Temperature chaos is present in off-equilibrium spin-glass dynamics
Marco Baity‐Jesi, Enrico Calore, A. Cruz, L. A. Fernández, J. M. Gil-Narvion, I. González-Adalid Pemartín, A. Gordillo-Guerrero, D. Íñiguez, A. Maiorano, Enzo Marinari, V. Martı́n-Mayor, J. Moreno-Gordo, A. Muñoz Sudupe, D. Navarro, I. Paga, Giorgio Parisi, S. Pérez-Gaviro, Federico Ricci‐Tersenghi, J. J. Ruiz-Lorenzo, Sebastiano Fabio Schifano, Beatriz Seoane, A. Tarancón, R. Tripiccione, David Yllanes
Abstract
Abstract Experiments featuring non-equilibrium glassy dynamics under temperature changes still await interpretation. There is a widespread feeling that temperature chaos (an extreme sensitivity of the glass to temperature changes) should play a major role but, up to now, this phenomenon has been investigated solely under equilibrium conditions. In fact, the very existence of a chaotic effect in the non-equilibrium dynamics is yet to be established. In this article, we tackle this problem through a large simulation of the 3D Edwards-Anderson model, carried out on the Janus II supercomputer. We find a dynamic effect that closely parallels equilibrium temperature chaos.
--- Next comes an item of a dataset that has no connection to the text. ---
First-principles data

When LiHf2Cl6 (space group P-31m) is calculated with PET-OMat-S (machine-learned potential), the average volume per atom is 22.0 Å³ per atom. When Ba3AsClBr2 (space group P4/mmm) is calculated with PBEsol, the average volume per atom is 38.7 Å³ per atom. We ran PBEsol on CdAgY2 (space group P4/mmm) (+1.2% (001) biaxial strain) and found that its average volume per atom is 24.2 Å³ per atom. We ran PBEsol on CaNi2O3 (space group Immm) and found that its average volume per atom is 10.3 Å³ per atom. When Ag3P11 (space group Cm) is calculated with r2SCAN, the average volume per atom is 20.4 Å³ per atom. Measurements on it find a volume of 20.31 Å³/atom (diffraction). When Ca3AsBrCl2 (space group P4/mmm) is calculated with r2SCAN, the average volume per atom is 28.0 Å³ per atom. We ran PET-OMat-S (machine-learned potential) on Cu3YP2 (space group P-3m1) and found that its average volume per atom is 15.0 Å³ per atom. When AsTe (space group Fm-3m) is calculated with PET-OMAD-S (machine-learned potential), the average volume per atom is 24.9 Å³ per atom. We ran WC on Ga3PAs2 (space group I-4m2) and found that its average volume per atom is 22.2 Å³ per atom. When Cu2TiO4 (space group Fd-3m) is calculated with PBEsol, the average volume per atom is 10.4 Å³ per atom. When GaRu2V (space group Pm-3m) is calculated with MS0, the average volume per atom is 13.3 Å³ per atom. We ran r2SCAN on cadmium aluminate (CdAl2O4) (space group P21/m) (+1% (001) biaxial strain) and found that its average volume per atom is 10.4 Å³ per atom.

This dynamic temperature-chaos effect is spatially heterogeneous to a large degree and turns out to be controlled by the spin-glass coherence length ξ . Indeed, an emerging length-scale ξ * rules the crossover from weak (at ξ ≪ ξ * ) to strong chaos ( ξ ≫ ξ * ). Extrapolations of ξ * to relevant experimental conditions are provided.